Migration is burning issue in EU election campaign

Migration is burning issue in EU election campaign

BRUSSELS – Agence France-Presse
Migration is burning issue in EU election campaign

Migration is resurfacing as a hot topic in the election campaign for the new European Parliament after sowing discord across the EU throughout the outgoing legislature’s five-year term.

In order to shed light on the debate, here are figures ranging from the number of foreigners in the European Union to requests for asylum received by the 28-nation bloc.

In all, around 7.5 percent of the more than 510 million people in the EU did not hold the citizenship of the country where they lived as of January 1, 2017, according to Eurostat.

Among them were 21,6 million people, or 4.2 percent of the whole bloc, who had the nationality of a non-EU country, according to the European statistics office. Some 16.9 million were citizens of another EU country.

Germany led the way in welcoming non-nationals, with 9.2 million people, followed by the United Kingdom with 6.1 million, Italy five million and France 4.6 million.

Luxembourg accounted for the highest proportion of foreigners who made up 48 percent of its population. Poland and Romania accounted for the least, at less than 0.6 percent each.

EU countries can grant residence permits to nationals of third countries to allow them to work, study or even receive asylum.

Some 3.1 million new permits were issued in 2017, according to Eurostat. Poland gave out the highest number, some 683,000, followed by Germany with 535,000, Britain 517,000 and France, 250,000.

In 2017, Ukrainians received the highest number of third-country permits, at 662,000 — ahead of Syrians, who received 223,000, and Chinese, who got 193,000.

In 2015, the EU experienced an unprecedented surge in migration via the Mediterranean Sea, most of them fleeing war and instability, particularly in Syria.

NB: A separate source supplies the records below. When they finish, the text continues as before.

# Properties predicted by machine learning

Formula, Symmetry, Theory, Largest intraband plasma frequency [eV]
IrFe2B2, "P4/mbm, No. 127", ML-r2SCAN, 4.56
La3Sb2N, Immm, ML-r2SCAN+rVV10, 0.71
Ga4IrPt3La2, "P-4m2, No. 115", ML-r2SCAN, 4.51
Rh6Ru2Cu16Y3Ca9, "C2/m, No. 12", ML-r2SCAN, 3.08
PtY6Te2, "P-62m, No. 189", ML-r2SCAN+rVV10, 3.27
Ga2Zn8Sn, "Pnnm, No. 58", ML-r2SCAN, 7.41
Ag3Ni3FeIn2Ca8, "Pm, No. 6", ML-r2SCAN, 3.02
Cu4AlLa4, "P3, No. 143", ML-r2SCAN, 2.42
Ta4Pd2Mg3, "C2/m, No. 12", ML-r2SCAN, 4.57
Al8Pd2Ce, "C2/m, No. 12", ML-r2SCAN, 3.74
Zn3Sr4Si3Ge2, "Pnma, No. 62", ML-r2SCAN, 2.74
Sn8MnLa4, "Pmm2, No. 25", ML-r2SCAN, 3.46
Ba2Rh3In5, Ibam, ML-r2SCAN, 2.93
Zr3Mn, "P-6m2, No. 187", ML-r2SCAN, 3.50
SnGaCo4Mg3Ge3, "P4/nmm, No. 129", ML-r2SCAN, 4.08
W5SrSi3, "I4/mmm, No. 139", ML-r2SCAN, 3.78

Estimates, from a fitted model

Short answer: ML-estimated C_44 of Co4Se is 75 gigapascals.
Short answer: ML-estimated C_44 of CrNiPt is 107 gigapascals.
Approximate values from a learned model for real and hypothetical materials (not first-principles results):

With ML-r2SCAN, we obtain for an amorphous SiO₂/HfO₂ gate stack with 50% P–50% Pa oxide dipole layer (remark: a learned potential made the glass; this method failed a lab check; the HfO2 is largely crystalline) a threshold voltage shift ΔV_th of -0.441 V.
With ML-r2SCAN, we obtain for amorphous SiO2/HfO2 with an oxide layer of 75% Eu and 25% Nb (remark: a learned potential made the glass; this method failed a lab check; the HfO2 is largely crystalline) a threshold voltage shift ΔV_th of -0.315 V.
With ML-r2SCAN, we obtain for an amorphous SiO₂/HfO₂ gate stack with 75% Pm–25% Sr oxide dipole layer (remark: a learned potential made the glass; this method failed a lab check; the HfO2 is largely crystalline) a threshold voltage shift ΔV_th of -0.748 V.
With ML-r2SCAN, we obtain for an amorphous SiO₂/HfO₂ gate stack with 75% Tc–25% Sn oxide dipole layer (remark: a learned potential made the glass; this method failed a lab check; the HfO2 is largely crystalline) a threshold voltage shift ΔV_th of -0.147 V.
Calculations on an amorphous SiO₂/HfO₂ gate stack with 75% Ba–25% Ge oxide dipole layer with ML-r2SCAN (remark: a learned potential made the glass; this method failed a lab check; the HfO2 is largely crystalline) yield a threshold voltage shift ΔV_th of -1.127 V.
Calculations on a-SiO₂/(P,Ca)O_x/a-HfO₂ (interlayer with P:Ca = 50:50 and 10.9×10¹⁴ cations cm⁻²) with ML-r2SCAN (remark: a learned potential made the glass; this method failed a lab check; the HfO2 is largely crystalline) yield a threshold voltage shift ΔV_th of -0.572 V.
Calculations on an amorphous SiO₂/HfO₂ gate stack with 75% Al–25% P oxide dipole layer with ML-r2SCAN (remark: a learned potential made the glass; this method failed a lab check; the HfO2 is largely crystalline) yield a threshold voltage shift ΔV_th of 0.055 V.
With ML-r2SCAN, we obtain for amorphous SiO2/HfO2 with an oxide layer of 75% Gd and 25% La (remark: a learned potential made the glass; this method failed a lab check; the HfO2 is largely crystalline) a threshold voltage shift ΔV_th of -0.506 V.
With ML-r2SCAN, we obtain for an amorphous SiO₂/HfO₂ gate stack with 50% Ac–50% Ge oxide dipole layer (remark: a learned potential made the glass; this method failed a lab check; the HfO2 is largely crystalline) a threshold voltage shift ΔV_th of -0.412 V.
Calculations on amorphous SiO2/HfO2 with an oxide layer of 75% Sm and 25% Ga with ML-r2SCAN (remark: a learned potential made the glass; this method failed a lab check; the HfO2 is largely crystalline) yield a threshold voltage shift ΔV_th of -0.390 V.
Calculations on an amorphous SiO₂/HfO₂ gate stack with 75% V–25% Te oxide dipole layer with ML-r2SCAN (remark: a learned potential made the glass; this method failed a lab check; the HfO2 is largely crystalline) yield a threshold voltage shift ΔV_th of -0.474 V.
With ML-r2SCAN, we obtain for an amorphous SiO₂/HfO₂ gate stack with 75% Sm–25% Lu oxide dipole layer (remark: a learned potential made the glass; this method failed a lab check; the HfO2 is largely crystalline) a threshold voltage shift ΔV_th of -0.431 V.
With ML-r2SCAN, we obtain for amorphous SiO2/HfO2 with an oxide layer of 50% Gd and 50% In (remark: a learned potential made the glass; this method failed a lab check; the HfO2 is largely crystalline) a threshold voltage shift ΔV_th of -0.289 V.
With ML-r2SCAN, we obtain for an amorphous SiO₂/HfO₂ gate stack with 75% Sr–25% Ag oxide dipole layer (remark: a learned potential made the glass; this method failed a lab check; the HfO2 is largely crystalline) a threshold voltage shift ΔV_th of -1.247 V.
With ML-r2SCAN, we obtain for an amorphous SiO₂/HfO₂ gate stack with 75% W–25% Mg oxide dipole layer (remark: a learned potential made the glass; this method failed a lab check; the HfO2 is largely crystalline) a threshold voltage shift ΔV_th of -0.194 V.
Calculations on an amorphous SiO₂/HfO₂ gate stack with 75% Te–25% W oxide dipole layer with ML-r2SCAN (remark: a learned potential made the glass; this method failed a lab check; the HfO2 is largely crystalline) yield a threshold voltage shift ΔV_th of -0.840 V.
Calculations on an amorphous SiO₂/HfO₂ gate stack with 75% Ac–25% Tl oxide dipole layer with ML-r2SCAN (remark: a learned potential made the glass; this method failed a lab check; the HfO2 is largely crystalline) yield a threshold voltage shift ΔV_th of -0.776 V.
Calculations on an amorphous SiO₂/HfO₂ gate stack with 75% Pa–25% P oxide dipole layer with ML-r2SCAN (remark: a learned potential made the glass; this method failed a lab check; the HfO2 is largely crystalline) yield a threshold voltage shift ΔV_th of -0.322 V.
Calculations on an amorphous SiO₂/HfO₂ gate stack with 75% Te–25% Gd oxide dipole layer with ML-r2SCAN (remark: a learned potential made the glass; this method failed a lab check; the HfO2 is largely crystalline) yield a threshold voltage shift ΔV_th of -0.711 V.
Calculations on amorphous SiO2/HfO2 with an oxide layer of 75% Be and 25% Te with ML-r2SCAN (remark: a learned potential made the glass; this method failed a lab check; the HfO2 is largely crystalline) yield a threshold voltage shift ΔV_th of -0.112 V.
Calculations on amorphous SiO2/HfO2 with an oxide layer of 75% Rb and 25% La with ML-r2SCAN (remark: a learned potential made the glass; this method failed a lab check; the HfO2 is largely crystalline) yield a threshold voltage shift ΔV_th of -1.813 V.
Calculations on a-SiO₂/(Mg,Lu)O_x/a-HfO₂ (interlayer with Mg:Lu = 50:50 and 10.9×10¹⁴ cations cm⁻²) with ML-r2SCAN (remark: a learned potential made the glass; this method failed a lab check; the HfO2 is largely crystalline) yield a threshold voltage shift ΔV_th of -0.283 V.
Calculations on a-SiO₂/(Dy,Zr)O_x/a-HfO₂ (interlayer with Dy:Zr = 50:50 and 3.6×10¹⁴ cations cm⁻²) with ML-r2SCAN (remark: a learned potential made the glass; this method failed a lab check; the HfO2 is largely crystalline) yield a threshold voltage shift ΔV_th of -0.233 V.
With ML-r2SCAN, we obtain for an amorphous SiO₂/HfO₂ gate stack with 50% Ca–50% La oxide dipole layer (remark: a learned potential made the glass; this method failed a lab check; the HfO2 is largely crystalline) a threshold voltage shift ΔV_th of -0.789 V.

The UN’s International Organization for Migration said there were more than one million, including more than 850,000 who entered Europe via Greece.

Some 56 percent of them came from Syria, 24 percent from Afghanistan and ten percent from Iraq.

However, arrivals steadily decreased afterward. In 2016, the numbers dropped to just over 363,000 by sea and 20,000 by land.

Total arrivals plunged again to 187,000 in 2017 and to 144,000 in 2018, when Spain became the main entry point to Europe with 65,000 crossing its borders.

For 2019 so far, the IOM recorded around 18,000 arrivals in the bloc from January until mid-April.